The Bourne Ultimatum is tense and it is exciting. Seeing as it is the third part of a six hour story, the whole film can be a third act chase. The chase itself exerts a great torque, a magnetic push and pull. He is coming to the chasers, pulled there by the truth, being pushed away by those who did him wrong. This isn't normal. They don't need to chase him. The battle lines are drawn and scrubbed out all over the world and all the while the arena, the crucible in down-town New York, is being prepared for the final assault.

The death of the reporter in Waterloo Station is extremely important in setting up the film's parameters. It tells us one thing - anyone who helps Bourne, and not only Bourne, can be killed. From then on C.I.A. insiders (not moles) Nicky and Pamela Landy really are, in our minds, putting their necks on the block by helping him. The tension and excitement becomes emotional, kinetic and irresistible, spiralling out of and then into control.

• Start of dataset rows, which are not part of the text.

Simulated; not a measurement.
{"formula": "ZrFeSi2", "space_group": "Pnma", "property": "plasma frequency and Fermi velocity", "method": {"name": "r²SCAN", "program": "The DFT code and BoltzTraP2 26.3.1", "known_error": "In our tests on 28 metals, its plasma frequencies missed the measured ones by 13% in the median and were mostly too high, most of all in the magnets Fe and FeSn, at 1.7 and 2.6 times the measured."}, "notes": ["BoltzTraP2 interpolated the bands from 1056 irreducible k-points. The sums over the Fermi surface are at 300 K, without spin–orbit coupling. The plasma frequency is Drude's, unscreened. All electrons are taken to have one mean free path λ, which isn't calculated. Correlations that make electrons heavier are left out.", "The remaining notes are on the crystal's structure and ground state.", "r²SCAN puts the magnetic metals Cr, Fe and Co too low in energy beside many of their compounds, so one that has been made can seem unstable, most of all where that element is among its competing phases."], "caution": "The crystal's structure or ground state is in some doubt; see the notes after the results.", "values": {"plasma_frequency_eV": 1.85, "rms_fermi_velocity_1e5_m_per_s": 3.02, "resistivity_times_mean_free_path_1e-16_ohm_m2": 44.7, "lowest_plasma_frequency_eV": 0.95, "highest_plasma_frequency_eV": 2.35, "resistivity_times_mean_free_path_along_best_axis_1e-16_ohm_m2": 29.8, "resistivity_times_mean_free_path_along_worst_axis_1e-16_ohm_m2": 166}, "structure": {"cell": {"a": 6.172, "b": 3.916, "c": 9.396}, "sites": [["Zr", "4c", 0.228, 0.25, 0.1789], ["Fe", "4c", 0.0864, 0.25, 0.9032], ["Si", "4c", 0.2602, 0.25, 0.4691], ["Si", "4c", 0.453, 0.25, 0.8411]], "relaxed_in": "r²SCAN", "starting_structure": "a calculated one from the Alexandria database"}, "ground_state": {"method": "r²SCAN", "program": "dft", "energy_above_hull_meV_per_atom": 85, "magnetic_order": "none"}, "notes_on_the_results": {"notes": ["The plasma frequency is 2.35 eV along b, 1.97 along a and 0.95 along c, with a root mean square of 1.85. On their own k-mesh, these sums have 0.20 states per eV and atom at the Fermi level.", "The resistivity times λ is 29.8 × 10⁻¹⁶ Ω m² along b, 36.4 along a and 166 along c, with a harmonic mean of 44.7.", "The remaining notes are on the crystal's structure and ground state.", "Another structure of this formula, one from the Materials Project in space group Cmce, lies 53 meV per atom below the crystal."]}, "run_times": {"this_property": ["r²SCAN single point with band energies, 7 runs (16 atoms, 210 k-points): from 13 s (bands at 175 k-points) to 69 s (bands at 1,056 k-points) on 16 vCPUs, summing to 3.1 min.", "BoltzTraP2, band interpolation and Boltzmann transport, 4 runs (16 atoms, 7 bands): from 3 s (70 irreducible k-points) to 9 s (1,056 irreducible k-points) on 4 vCPUs (Intel Xeon), summing to 19 s.", "Together these used 51 vCPU-minutes."]}}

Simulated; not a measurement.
{"formula": "ZrTiCSe", "space_group": "P-3m1", "property": "orbital make-up of the electronic states", "method": {"name": "r²SCAN, with Löwdin's projections of the states", "program": "our DFT code", "known_error": "In our tests on 61 crystals, our DFT code and VASP agreed within 0.05 eV on a centre and 1 point on a share nine times in ten, but another choice of orbitals often changes a share by 10 to 60% of itself, and typically moves a centre by 0.1 eV, or by 0.3 for an early metal's d and 0.7 for a metal's p."}, "notes": ["Our DFT code projects the states on free atoms' orbitals, made orthogonal by Löwdin's method, and our own script averages over energy, so counts and shares are approximate.", "A shell's centre is the mean energy of the middle 80% of its filled states, over all its element's atoms, and its marks are the means around their 10% and 90% points. Its count includes its share of the bonds, so a formally empty shell has one too.", "Energies are from the Fermi level, and states are counted down to −17 eV. A shell may have gaps between its marks, so its centre is a mean and needn't be a level. Weight in a distant band can pull a mark far out, and the centre too.", "Densities of states are of both spins, and are converged to about 5%, except beside narrow peaks and in dips. Those at the Fermi level are averaged over about 0.1 eV, so beside a steep edge they take in its tail.", "The rest of the states lies in shells that aren't named, such as most elements' outer s, or in no orbital, as between the atoms. Most metals' empty p shells aren't projected on, so their neighbours' counts and shares take in part of that weight.", "These states are calculated without spin–orbit coupling, which would split Se 4p."], "structure": {"cell": {"a": 3.384, "c": 12.089}, "sites": [["Zr", "2d", "1/3", "2/3", 0.1023], ["Ti", "2d", "1/3", "2/3", 0.4132], ["C", "1a", 0, 0, 0], ["C", "1b", 0, 0, 0.5], ["Se", "2d", "1/3", "2/3", 0.7353]], "relaxed_in": "r²SCAN", "starting_structure": "a calculated one from the Open Quantum Materials Database"}, "values": {"filled_shells": {"Zr 4d": {"electrons_per_atom": 3.0, "centre_eV": -3.53, "lower_mark_eV": null, "upper_mark_eV": -0.7}, "Ti 3d": {"electrons_per_atom": 2.8, "centre_eV": -2.74, "lower_mark_eV": -7.3, "upper_mark_eV": -0.5}, "C 2p": {"electrons_per_atom": 3.4, "centre_eV": -3.45, "lower_mark_eV": -5.0, "upper_mark_eV": -2.5}, "Se 4p": {"electrons_per_atom": 4.6, "centre_eV": -4.6, "lower_mark_eV": -6.4, "upper_mark_eV": -2.3}}, "states_at_the_fermi_level_per_eV_per_atom": 0.19, "mean_states_per_eV_per_atom_in_ranges_from_the_fermi_level": {"−1.5 to 0 eV": 0.31, "−0.3 to 0 eV": 0.22, "0 to 0.3 eV": 0.26, "0 to 1.5 eV": 0.47}, "shares_at_the_fermi_level_percent": {"Ti 3d": 58, "Zr 4d": 31, "Se 4p": 4, "C 2p": 3, "the rest": 3}, "states_at_the_fermi_level_per_eV_per_atom_of_its_element": {"Zr 4d": 0.23, "Ti 3d": 0.44, "C 2p": 0.025, "Se 4p": 0.028}}, "ground_state": {"method": "r²SCAN", "program": "our DFT code", "energy_above_hull_meV_per_atom": 29, "magnetic_order": "none"}, "notes_on_the_results": {"notes": ["Part of Zr 4d lies far down, among the s bands, which pull its lower mark down to −9.2 eV, so that isn't given as a value.", "Within 1.5 eV of the Fermi level the density of states, per eV and atom and averaged over about 0.1 eV, is highest (1.04) at the upper end of that range. Within 1.5 eV of the Fermi level it is lowest (0.17) at the lower end of that range."]}, "run_times": {"this_property": ["Our DFT code, r²SCAN single point with density of states (8 atoms, 432 k-points, 2,904-point k-mesh for the density of states): 15 s on 16 vCPUs (AMD EPYC)."]}}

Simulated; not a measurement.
{"formula": "CaSc2SiN4", "space_group": "Cmcm", "property": "effective masses", "method": {"name": "r²SCAN without spin–orbit coupling or phonons, as the bare bands' conductivity masses, averaged over each edge's carriers at 300 K", "program": "The DFT code and BoltzTraP2 26.3.1", "known_error": "In our tests against HSE06 with spin–orbit coupling, r²SCAN's mean masses were 8% off for the electrons of 12 semiconductors and 13% off for the holes of nine, which were mostly too light."}, "notes": ["A carrier's mass is the harmonic mean over directions.", "The distance to the next band is the least at one k-point, among the states within 0.1 eV of the edge.", "Coordinates of k are in the reciprocal axes of the conventional cell.", "The remaining notes are on the crystal's structure and ground state.", "The gap in r²SCAN is typically 20 to 30% too narrow, by our tests."], "structure": {"cell": {"a": 3.125, "b": 11.001, "c": 11.002}, "sites": [["Ca", "4c", 0, 0.0988, 0.25], ["Sc", "8f", 0, 0.3694, 0.0365], ["Si", "4c", 0, 0.8279, 0.25], ["N", "4a", 0, 0, 0], ["N", "4c", 0, 0.4155, 0.25], ["N", "8f", 0, 0.2588, 0.6219]], "relaxed_in": "r²SCAN", "starting_structure": "a calculated one from the Alexandria database"}, "values": {"electron_mass_mₑ": 0.49, "electron_masses_by_direction_mₑ": {"along a": 0.3, "along b": 0.57, "along c": 0.93}, "electron_density_of_states_mass_mₑ": 0.53, "effective_density_of_conduction_states_at_300_K_per_cm3": 9.7e+18, "conduction_bottom_at": "zone-boundary point k = (0, 1, 0)", "distance_to_the_next_conduction_band_eV": 0.48, "hole_mass_mₑ": 0.73, "hole_masses_by_direction_mₑ": {"along c": 0.56, "along b": 0.59, "along a": 1.6}, "hole_density_of_states_mass_mₑ": 0.82, "effective_density_of_valence_states_at_300_K_per_cm3": 1.9e+19, "valence_top_at": "Γ", "distance_to_the_next_valence_band_eV": 0.2}, "ground_state": {"method": "r²SCAN", "program": "dft", "energy_above_hull_meV_per_atom": 96, "magnetic_order": "none"}, "run_times": {"this_property": ["r²SCAN single point with band energies (16 atoms, 40 k-points, bands at 68 k-points): 19 s on 4 vCPUs (AMD EPYC).", "r²SCAN single point with band energies, 5 runs (16 atoms, 40 k-points): from 7 s (bands at 132 k-points) to 15 s (bands at 165 k-points) on 16 vCPUs (AMD EPYC), summing to 56 s.", "BoltzTraP2, band interpolation and Boltzmann transport (16 atoms, 6 bands, 575 irreducible k-points): 20 s on 4 vCPUs (AMD EPYC).", "Together these used 18 vCPU-minutes."]}}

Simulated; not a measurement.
{"formula": "TiFeIrAl", "space_group": "F-43m", "property": "Mössbauer parameters", "of": {"nucleus": "193Ir"}, "method": {"name": "r²SCAN", "program": "dft", "known_error": "In our tests its isomer shifts missed 7 measured ones by 0.12 mm/s on average, of a range of 2.5, but none was in an alloy."}, "notes": ["The parameters are for atoms at rest. They are calculated with harder PAW data than usual. Velocities are for the γ ray of 73 keV.", "The isomer shift is against Ir metal, from the density at the nucleus by a straight line that is fitted to the measured shifts of 7 sites. So few sites make the known error itself unsure, and five of them are complex ions, which we calculated in salts of our own choice.", "The values leave out spin–orbit coupling.", "The remaining notes are on the crystal's structure and ground state.", "In an intermetallic compound, boride, carbide or silicide of a transition metal, the gap in r²SCAN can be too wide as well as too narrow."], "values": {"sites": {"Ir": {"isomer_shift_mm_per_s": 1.02, "quadrupole_splitting_mm_per_s": 0}}}, "structure": {"cell": {"a": 5.946}, "sites": [["Ti", "4a", 0, 0, 0], ["Fe", "4c", 0.25, 0.25, 0.25], ["Ir", "4d", 0.75, 0.75, 0.75], ["Al", "4b", 0.5, 0.5, 0.5]], "relaxed_in": "r²SCAN", "starting_structure": "a calculated one from the Open Quantum Materials Database"}, "ground_state": {"method": "r²SCAN", "program": "dft", "energy_above_hull_meV_per_atom": 0, "magnetic_order": "none"}, "notes_on_the_results": {"notes": ["By Löwdin's projections, Ir's d orbitals hold 8.05 electrons. These counts move charge from anions to cations, so they compare only between sites with like neighbours, and to about 0.03 electron."]}, "run_times": {"this_property": ["r²SCAN single point with electric field gradients (4 atoms, 9×9×9 k-mesh, 800 eV cutoff): 8 s on 4 vCPUs (AMD EPYC).", "r²SCAN single point (4 atoms, 9×9×9 k-mesh): 5 s on 4 vCPUs (AMD EPYC).", "Together these used 52 vCPU-seconds."]}}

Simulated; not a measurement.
{"formula": "Ba2AgAs", "space_group": "Fm-3m", "property": "band gap", "method": {"name": "HSE06, without phonons or spin–orbit coupling, but for the values that name the coupling", "program": "dft", "known_error": "In our tests on 80 compounds of Cu or Ag, HSE06 missed the measured gap by 0.35 eV on average, and was usually too narrow."}, "notes": ["HSE06's band edges were sought on its k-mesh, at points where the ground state's bands lie at or near their edges, and where its own levels pointed to a narrower gap. So a place that symmetry doesn't fix is usually taken from those bands, and is only rough.", "Coordinates of k are in the reciprocal axes of the conventional cell."], "values": {"band_gap_eV": 0.49, "gap_type": "indirect", "valence_top_at": "near k = (0.38, 0.37, 0.37)", "conduction_bottom_at": "near k = (0.45, 0, 0)", "least_direct_gap_eV": 0.83, "least_direct_gap_at": "near k = (0.45, 0, 0)", "band_gap_with_spin_orbit_eV": 0.49}, "structure": {"cell": {"a": 7.969}, "sites": [["Ba", "8c", 0.25, 0.25, 0.25], ["Ag", "4a", 0, 0, 0], ["As", "4b", 0.5, 0.5, 0.5]], "relaxed_in": "r²SCAN+rVV10", "starting_structure": "a calculated one from the Alexandria database"}, "ground_state": {"method": "r²SCAN+rVV10", "program": "dft", "energy_above_hull_meV_per_atom": 79, "band_gap_eV": 0.43, "magnetic_order": "none"}, "notes_on_the_results": {"notes": ["Spin–orbit coupling doesn't change the gap in r²SCAN on this structure, and so is taken not to change HSE06's."]}, "run_times": {"this_property": ["HSE06 single point with band energies (4 atoms, 5×5×5 k-mesh, bands at 5 k-points): 15 s on 16 vCPUs (AMD EPYC).", "r²SCAN single point, 2 runs (4 atoms): 6 s (4×4×4 k-mesh) and 6 s (7×7×7 k-mesh) on 4 vCPUs (AMD EPYC).", "r²SCAN single point with band energies, 4 runs (4 atoms, 6×6×6 k-mesh): from 6 s (bands at 13 k-points) to 11 s (bands at 40 k-points) on 4 vCPUs (AMD EPYC), summing to 31 s.", "r²SCAN+SOC single point with band energies (4 atoms, 5×5×5 k-mesh, with a search for the band edges over many further k-points): 7 s on 16 vCPUs (AMD EPYC).", "Together these used 8.7 vCPU-minutes.", "Of these, the runs added for a study of the band edges with spin–orbit coupling (methods run: r²SCAN, r²SCAN+SOC) used 4.7 vCPU-minutes.", "A calculation may also rest on runs that weren't added for it."]}}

It is indeed an excellent film all the way to the conclusion, but not for all of the conclusion.

The last shot of Bourne twitching to life underwater (resonating with baptismal, cleansing imagery, water being prevalent throughout the trilogy) brings the series full circle in a satisfying and triumphant way. However, with Nicky's smile already greeting the news that he has not been found, it is redundant. The inclusion of this shot feels like trite symbolism and tidy narrative packaging, the desire for which can interfere with the strongest possible representation of the material. The finale would have been more satisfying without it.





Second-guessing a Director's motives is nigh-on impossible (and something I am loath to do) but those moments in film that feel most jarring are precisely the ones that bring their making and their makers most readily to mind. David Bordwell goes further (and probably too far) along this route of enquiry, reverse-engineering the concrete reality of the film to assume certain decisions, deficiencies and deceptions on the part of the film-makers.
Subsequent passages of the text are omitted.